__WHAT TO WORK ON__: Transcribe word for word the lines below from the line with "d-shell moment in" through the line with "Task: estimate the r²SCAN", ends included.

(MATERIAL PROVIDED)

Within MACE-MPA-0 (machine-learned potential), hexagonal cobalt mononitride (CoN) in P6_3mc is found to have an energy relative to the zinc blende structure of 62.25 meV/atom.

Within r2SCAN+D3(BJ), rhombohedral Bi4SSe3Te2 in R3m is found to have a calculated band gap of 0.88 eV.

Within PET-OMat-S (machine-learned potential), orthorhombic Ti2CrCoPt2Al2 in Pmmm is found to have an energy relative to the P-4m2 order of 46.18 meV/atom.

As measured, CuO (C2/c) has a volume of 10.13 Å³/atom (diffraction). CuO in P42/mmc was studied in optB86b-vdW, where its volume equals 10.9 Å³ per atom.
[r2SCAN meta-GGA] MoCr2PtN (space group P4/mmm, #123): theoretical band gap with spin-orbit coupling = 0.00 eV
[r2SCAN+U] Li3MnSbO6 (space group C2): energy above hull = 46 meV/atom, density = 4.46 g/cm³, formation energy with spin-orbit coupling = -2.032 eV/atom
Computed values

crystal; symmetry; case; theory; gap in the paramagnetic DMFT spectral function [eV]; maximum persistent local magnetic moment along one axis in the paramagnetic state (DMFT) [Bohr magnetons]; largest single-axis instantaneous local moment from dynamical mean-field theory [Bohr magnetons]
L12 Mn3Sb; Pm-3m, no. 221; double counting: fixed, kelvin: 600; PBEsol+DMFT at 600 K with a fixed double counting, paramagnetic; 0.0; 3.40; 3.59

Task: estimate the r2SCAN+D3(BJ) result for the (11-20) surface of CdHgZnTe3 (space group P3m1) (9.0 Å film) (remark: doubtful: it includes the strain energy of another functional's geometry).
Answer: E$_{surf}$ 0.31 J/m2

Task: estimate the OFR2 result for the (110) surface of Au$_{4}$Ag$_{4}$Sn (space group #139) (18.9 Å thin film) (remark: doubtful: it includes the strain energy of another functional's geometry).
Answer: E$_{surf}$ 1.16 J/m2

Task: estimate the CHGNet 0.3.0 (machine-learned potential) result for the (100) surface of LaFe$_{2}$AlO$_{6}$ (space group #44) (11.1 Å thin film).
Answer: E$_{surf}$ 0.73 J/m2

Task: estimate the DFT (PBEsol) result for the (11-20) surface of CoCuSn2 (space group P-6m2) (6.0 Å film).
Answer: E$_{surf}$ 1.29 J/m2

Task: estimate the HSE06 hybrid DFT result for the (110) surface of SrZrO$_{3}$ (space group #15) (11.1 Å thin film).
Answer: E$_{surf}$ 1.57 J/m2

Task: estimate the HISS result for the (001) surface of Au$_{2}$Ag$_{8}$In (space group #12) (12.5 Å thin film) (remark: doubtful: it includes the strain energy of another functional's geometry).
Answer: E$_{surf}$ 1.06 J/m2

Q: What does DFT (PBEsol) give for the (100) surface of Rh3Ga (space group I4/mmm) (7.7 Å film)?
A: The E$_{surf}$ is 2.34 J/m2.

Task: estimate the HSE06 hybrid DFT result for the (100) surface of CsRbBi$_{2}$S$_{4}$ (space group #5) (7.8 Å thin film) (remark: doubtful: it includes the strain energy of another functional's geometry).
Answer: E$_{surf}$ 0.16 J/m2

Calculated properties

Calculations on MgInAlTe4 (space group No. 82) (+2% [100] uniaxial strain) with DFT-HSE06 yield a calculated Eg of 2.3 eV.
Calculations on Cd3Zn2SeTe4 (space group No. 119) with r²SCAN+rVV10 yield a directional harmonic mean hole mass ⟨1/mh*⟩⁻¹ of 0.224 mₑ.
With MS-PBEl, we obtain for Ti2WAl5 (space group Pmmm) a formation enthalpy of -0.3 eV atom⁻¹.
With DFT-r2SCAN, we obtain for Nb2MoAu (space group No. 225) a mass density of 11.49 g cm⁻³, a mean nearest-neighbour (NN) spacing of 2.822 angstrom, a length of lattice vector a of 6.516 angstrom and an average Nb-site bond length (8 nearest neighbors) of 2.822 angstrom.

{"formula": "AgAu5", "sg": "Cmmm", "case": "ε = +1% along [010], all other strain components zero", "xc": "HSE06", "density of states within about 0.2 eV of the Fermi energy [states/eV per atom]": 0.224}
{"formula": "CuSnTi2", "sg": "P4/mmm", "xc": "PBEsol", "enthalpy of formation [eV per atom]": -0.29}
{"formula": "Al3Ni2Ti", "sg": "P-3m1", "xc": "HSE06", "mean atomic volume [Å^3/atom]": 13.4}
{"formula": "AlCoIrZr", "sg": "F-43m", "case": "+1.2% (001) biaxial strain", "xc": "PBEsol+DMFT", "long-time d-shell moment in the paramagnet (maximum over sites) [μ_B]": 0.766, "instantaneous d-shell moment (maximum over sites) [μ_B]": 1.543, "QP mass enhancement": 2.399}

Task: estimate the HSE result for CdZnO2 (space group P3m1) (+2% biaxial strain in the (0001) plane).
Answer: computed band gap 1.50 eV

Q: What does GGA-PBEsol give for Ni4Si3Ge (space group Pm) (+3% uniaxial strain along [100])?
A: The computed band gap is 0.00 eV.

Task: estimate the DFT-LDA result for WMoS2Te2 (space group P-6m2) (+3% (0001) biaxial strain).
Answer: computed band gap 0.00 eV

Task: estimate the HSE06@PBE result for 4H-GeC (relaxed from P63mc).
Answer: computed band gap 2.98 eV

Task: estimate the HSE06@PBE result for Cs2Pt3S2Se2 (space group Fmm2) (uniaxially strained by +1.5% along [100]).
Answer: computed band gap 2.40 eV

Q: What does r²SCAN give for CrWVO6 (space group P-42_1m)?
A: The computed band gap is 0.00 eV.

Q: What does DFT-LDA give for sphalerite ZnTe?
A: The computed band gap is 0.84 eV.
As measured, it has a band gap of 2.28 eV (zincblende, 300 K).

Task: estimate the r²SCAN result for Al2AsSb (space group P-4m2) (-3% uniaxial strain along [100]).
Answer: computed band gap 0.85 eV

Q: What does HSE06@PBE give for SrO (space group P63/mmc) (started as P63/mmc)?
A: The computed band gap is 4.23 eV.
Measurements on SrO (Fm-3m) find a band gap of 5.7 eV.

Task: estimate the HSE06@PBE result for moissanite-6H (SiC) (-1% (0001) biaxial strain).
Answer: computed band gap 2.93 eV
In experiments on unstrained SiC (6-layer polytype, P63mc), the band gap is 3.02 eV (an indirect gap, less the exciton's binding energy, at 4.2 K, by photoluminescence).

Task: estimate the MS2 result for ZrTaGe2 (space group Pmmm).
Answer: computed band gap 0.00 eV

Q: What does r²SCAN give for Cu4SnAs4 (space group P-43m)?
A: The computed band gap is 0.00 eV.

Q: What does DFT-LDA give for Ti2SiPb (space group P-6m2) (with the lattice vectors of Ti2SiGe)?
A: The computed band gap is 0.00 eV.

Q: What does GW (G0W0 from PBE) give for CdI2-type HfS2 (+1% (0001) biaxial strain)?
A: The computed band gap is 1.85 eV.
Experimentally, unstrained HfS2 (P-3m1) has a band gap of 2.06 eV (20 K, transmittance and thermoreflectance).

Q: What does HSE06@PBE give for CdSn3Zn2O6 (space group P4mm)?
A: The computed band gap is 1.45 eV.

Q: What does PW91 give for Ti2VPtSi4 (space group Pm) (at p = 4 GPa)?
A: The computed band gap is 0.00 eV.

Q: What does GGA-PBEsol give for Hf9Zr (space group P-6m2)?
A: The computed band gap is 0.00 eV.

Task: estimate the HSEsol result for half-Heusler TiNiSi.
Answer: computed band gap 1.01 eV

Task: estimate the HSE06@PBE result for Ba3AsPO8 (space group R3m).
Answer: computed band gap 6.40 eV

Task: estimate the HSE06@PBE result for 2H-WSe2.
Answer: computed band gap 1.26 eV
Experiment gives WSe2 (P63/mmc) a band gap of 1.2 eV (layer-type).

Task: estimate the AM05 result for YIn3N4 (space group Pmmm).
Answer: computed band gap 0.00 eV

Q: What does GW (G0W0 from PBE) give for Sc2AlN3 (space group I4/mmm)?
A: The computed band gap is 1.32 eV.

Q: What does GGA-PBE give for Pb2ZrSnSe6 (space group Cm) (+2.25% [100]/[010] shear strain)?
A: The computed band gap is 0.71 eV.

Q: What does PBE0@PBE give for orthorhombic perovskite NaZnF3?
A: The computed band gap is 7.25 eV.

Formula; Symmetry; Case; Theory; Volume [A^3/atom]
Ti3Ru2Cu; P4/mmm, no. 123; +0.8% uniaxial strain along [001]; PBEsol; 14
NiGeO3; R-3; R-3 order with 25% unlike pairs; HSE06; 10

Simulation summary

Q: What does DFT-r2SCAN give for SrRu2B2 (I4/mmm)?
A: The crystallographic density Dx is 6.17 g/cm³, the ΔE vs. competing phases is -25 meV per atom, the E_coh per atom is 5.75 eV per atom and the D(EF) is 0.42 per eV per atom.

Task: estimate the DFT-r2SCAN result for V5Sb4 (I4/m).
Answer: magnetization M 0.64 μB/atom

Task: estimate the the RPA on the spins' coupling (on r2SCAN+U's orbitals) result for BaSrFe4O7 (Cc).
Answer: energy of antiparallel relative to parallel spins in the random phase approximation -124 meV per magnetic atom

Q: What does DFT-r2SCAN give for ScYSi2O7 (C2)?
A: The formation enthalpy is -3.47 eV per atom.

Q: What does r2SCAN+U give for high-temperature clinopyroxene CrLiSi2O6 (remark: the magnetic order is undecided)?
A: The magnetization M is 0.00 μB/atom.

Q: What does DFT-r2SCAN give for Mn3Pd5Sn2 (R-3m)?
A: The cell volume per atom is 16.1 Å³ per atom.

Task: estimate the r2SCAN+rVV10 result for MoLi6N4 (P4_2/nmc).
Answer: shear modulus μ 74 GPa and elastic modulus 174 GPa

Task: estimate the AFQMC on the volume (with the RPA's size correction) result for AlIn2N3 (Cmc2_1).
Answer: AFQMC bulk modulus 167.4 GPa, V0 (AFQMC) 13.56 Å³ per atom and relative change in cell volume on going from DFT to auxiliary-field QMC -0.2 %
gray antimony (Sb) by DFT-PBE => mean atomic volume 32.5 Å³/atom [observed: volume = 30.20 Å³/atom (diffraction)]
orthorhombic NiB (space group Cmcm), -3.6% (100) biaxial strain by CHGNet 0.3.0 (machine-learned potential) => mean atomic volume 7.9 Å³/atom [observed: unstrained NiB (Cmcm): volume = 8.02 Å³/atom (diffraction)]
tetragonal W3Mo (space group P4_2/mmc) by DFT-PBEsol => mean atomic volume 15.9 Å³/atom
GaAlO3 (space group R3m), -1% biaxial strain in the (0001) plane by PET-OMat-S+D3(BJ) (machine-learned potential) => mean atomic volume 10.4 Å³/atom
hexagonal ScAuGe (space group P6_3mc) by DFT-r2SCAN => mean atomic volume 18.7 Å³/atom [observed: volume = 18.34 Å³/atom (diffraction)]
orthorhombic TiMo (space group Cmmm) by DFT (LDA) => mean atomic volume 15.1 Å³/atom
zinc-blende SnGe by DFT-PBEsol => mean atomic volume 28.5 Å³/atom
trigonal MoTaC2 (space group P-3m1) by DFT-r2SCAN => mean atomic volume 11.1 Å³/atom
rock-salt BaTe (space group Fm-3m) by DFT (LDA) => mean atomic volume 40.6 Å³/atom [observed: volume = 42.62 Å³/atom (diffraction)]
trigonal InAl2PAs2 (space group P3m1), uniaxially strained by -2.25% along [1-100] by GFN1-xTB (tight binding) => mean atomic volume 22.8 Å³/atom
cubic Li2CuSn (space group F-43m) by DFT (LDA) => mean atomic volume 14.5 Å³/atom [observed: volume = 15.49 Å³/atom (diffraction)]
NaTl-type LiCd (space group Fd-3m) by DFT-PBE => mean atomic volume 18.7 Å³/atom
elpasolite Cs2AgSbCl6, +3.6% (111) biaxial strain by DFT-PBEsol => mean atomic volume 30.4 Å³/atom [observed: unstrained Cs2AgSbCl6 (Fm-3m): volume = 30.32 Å³/atom (213 K, diffraction)]
zinc-blende GaAs, external pressure of 1 GPa by WC => mean atomic volume 22.9 Å³/atom [observed: GaAs (F-43m) at ambient pressure: volume = 22.59 Å³/atom (diffraction)]
rock-salt SrSe by MS2 => mean atomic volume 30.7 Å³/atom [observed: volume = 30.23 Å³/atom (diffraction)]
hcp Li (space group P63/mmc), +3% uniaxial strain along [0001] by PET-MAD-S 1.6 (machine-learned potential) => mean atomic volume 21.7 Å³/atom [observed: unstrained Li (P63/mmc): volume = 21.34 Å³/atom (78 K, diffraction)]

First-principles data

With HSE06 hybrid DFT, we obtain for zirconium beryllium silicide (ZrBeSi) (P63/mmc) a calculated band gap of 0.00 eV.

With B3LYP, we obtain for potassium zinc phosphide (K4ZnP2) (R-3m) a calculated band gap of 2.13 eV.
1. H4SnNBr3 [R3]: DFT (PBEsol) bulk elastic modulus 15 GPa
2. CsRbSe [P42/mmc]: DFT (PBEsol) bulk elastic modulus 14 GPa
3. MgZr2C [R-3m]: DFT (PBEsol) bulk elastic modulus 92 GPa
4. Ag2HgSnS2Se2 [C2]: MACE-MPA-0 (machine-learned potential) bulk elastic modulus 44 GPa
5. Sn2Ge3Se6 [C2]: DFT (PBEsol) bulk elastic modulus 43 GPa
6. CsRbGeCl4 [I4mm]: DFT-LDA bulk elastic modulus 26 GPa
7. Sc2SnSe [R-3m]: DFT (PBEsol) bulk elastic modulus 78 GPa
8. Mo2PtRh [P4/mmm]: DFT (PBEsol) bulk elastic modulus 302 GPa
9. NaLi2WO3F3 [R3]: DFT (PBEsol) bulk elastic modulus 54 GPa
10. Hf4ZnSnO2 [P-6m2]: SevenNet-l3i5 (machine-learned potential) bulk elastic modulus 126 GPa
11. BaSrN6Cl2 [Pm]: DFT (PBEsol) bulk elastic modulus 42 GPa
12. V4Au2CN [P-3m1]: PET-OMAD-S (machine-learned potential) bulk elastic modulus 199 GPa
13. CdPbN2 [I-42d]: WC bulk elastic modulus 106 GPa
14. Mo5Nb3 [P4/mmm]: DFT (PBEsol) bulk elastic modulus 245 GPa
15. 3C-SiC [F-43m]: AFQMC bulk elastic modulus 227 GPa; vs experimental value: bulk modulus 210 GPa (β (cubic))
16. Li2MgTiSe4 [I-4]: DFT (PBEsol) bulk elastic modulus 33 GPa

Calculated properties

* orthorhombic Si2Ti [Fddd, orthorhombic], C atoms randomly occupying interstitial sites, 2.9 defects per 100 lattice sites: LDA on PBEsol geometries density of states at the Fermi level 0.31 states/(eV atom)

{"formula": "Ca2RhPdSn4", "sg": "Amm2", "xc": "optB88-vdW", "density of states within about 0.4 eV of the Fermi energy [states/eV per atom]": 0.396}
{"formula": "MgSiO3 post-perovskite", "sg": "Cmcm", "case": "B_Si center, substituted fraction x = 1/12", "xc": "r²SCAN+D3(BJ)-ATM", "substitution energy E_sub [eV]": 5.34}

Computed values

Pt in an interstitial position in quartz (SiO<sub>2</sub>) (P3<sub>2</sub>21, #154) (charge +1, spin 1/2, about C2 symmetry, nucleus: O with 2 Si at 1.63 to 1.64 Å, 2.52 Å from the atom with the most spin, mean of 2 alike) was studied in HSE06, where its net p-electron spin within the atom's projector augmented-wave sphere equals 0.039 electrons.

Simulation summary

According to r2SCAN, Zn$_{8}$Mg$_{3}$Ba$_{3}$ in Immm has a spectral extent of optical hyperbolicity of 0.00 eV and a mean interband ε″ (800–2500 nm) of 53. According to r2SCAN, full-Heusler GaZrCo$_{2}$ in Fm-3m has an unscreened Drude plasma energy of 3.85 eV, an energy of the lowest-lying plasmon of 15.83 eV, a solar energy absorption of an opaque layer of 50 %, a visible transmittance T$_{vis}$ at a film thickness of 10 nm of 24 % and a mean interband ε″ (800–2500 nm) of 15. At the r²SCAN+U level, CoAgF$_{3}$ in P-1 shows an E$_{f}$ of -1.85 eV per atom. At the r2SCAN level, K$_{2}$CaSi$_{2}$O$_{8}$C in P6$_{3}$22 shows an energy separation ΔE to the next valence band of 0.00 eV. At the r2SCAN level, NbAs (niobium arsenide) in I4$_{1}$md shows a N_4d(E$_{F}$) of Nb in states/(eV·Nb atom) of 0.11, a N_4s(E$_{F}$) of As in states/(eV·As atom) of 0.00 and a N_4p(E$_{F}$) of As in states/(eV·As atom) of 0.012. According to r2SCAN, Zn$_{4}$Au$_{3}$Pt$_{2}$ in C2/m has a DOS at E$_{F}$ with SOC of 0.22 per eV per atom. According to r²SCAN+rVV10, AuSbTe in P3m1 has an Im ε$_{inter}$ at ħω = 0.5 eV of 105, an Im ε$_{inter}$ at ħω = 0.75 eV of 182, an Im ε$_{inter}$ at ħω = 1 eV of 79, an Im ε$_{inter}$ at ħω = 1.25 eV of 52, an Im ε$_{inter}$ at ħω = 1.5 eV of 43 and an Im ε$_{inter}$ at ħω = 2 eV of 21. At the r²SCAN+rVV10 level, HfS$_{2}$ (hafnium disulphide) in R-3m shows an average net Bader charge per Hf atom of 2.24 e and an average net Bader charge per S atom of -1.12 e. According to r²SCAN+rVV10, Rb$_{6}$BrCl$_{2}$F$_{3}$ in C2/m has a size of the Cl NMR quadrupolar coupling C$_{Q}$ of 3.16 MHz and a highest nuclear quadrupole resonance frequency of chlorine of 1.58 MHz. At the r2SCAN level, SnPt$_{15}$Mn$_{4}$ in P4/mmm shows a plasma energy ħω_p of 4.01 eV, an rms Fermi velocity ⟨v_F²⟩^(1/2) of 3.69 ×10⁵ m/s, a resistivity–mean free path product (ρλ) of 12.9 ×10⁻¹⁶ Ω m², a plasma frequency along the direction where it is lowest of 3.21 eV, a largest principal value of ω$_{p}$ of 4.35 eV and a ρλ along the most favorable axis of 11.2 ×10⁻¹⁶ Ω m². At the r2SCAN level, Pt$_{3}$NiSc$_{4}$ in Pmmm shows an Im ε$_{inter}$ at ħω = 3 eV of 5.5 and an Im ε$_{inter}$ at ħω = 5 eV of 17. According to r2SCAN, YbSbO$_{4}$ in P-1 has an E$_{f}$ of -2.44 eV per atom.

(End MATERIAL PROVIDED)

__ANSWER FOR THE TASK__:
{"formula": "AlCoIrZr", "sg": "F-43m", "case": "+1.2% (001) biaxial strain", "xc": "PBEsol+DMFT", "long-time d-shell moment in the paramagnet (maximum over sites) [μ_B]": 0.766, "instantaneous d-shell moment (maximum over sites) [μ_B]": 1.543, "QP mass enhancement": 2.399}

Task: estimate the HSE result for CdZnO2 (space group P3m1) (+2% biaxial strain in the (0001) plane).
Answer: computed band gap 1.50 eV

Q: What does GGA-PBEsol give for Ni4Si3Ge (space group Pm) (+3% uniaxial strain along [100])?
A: The computed band gap is 0.00 eV.

Task: estimate the DFT-LDA result for WMoS2Te2 (space group P-6m2) (+3% (0001) biaxial strain).
Answer: computed band gap 0.00 eV

Task: estimate the HSE06@PBE result for 4H-GeC (relaxed from P63mc).
Answer: computed band gap 2.98 eV

Task: estimate the HSE06@PBE result for Cs2Pt3S2Se2 (space group Fmm2) (uniaxially strained by +1.5% along [100]).
Answer: computed band gap 2.40 eV

Q: What does r²SCAN give for CrWVO6 (space group P-42_1m)?
A: The computed band gap is 0.00 eV.

Q: What does DFT-LDA give for sphalerite ZnTe?
A: The computed band gap is 0.84 eV.
As measured, it has a band gap of 2.28 eV (zincblende, 300 K).

Task: estimate the r²SCAN result for Al2AsSb (space group P-4m2) (-3% uniaxial strain along [100]).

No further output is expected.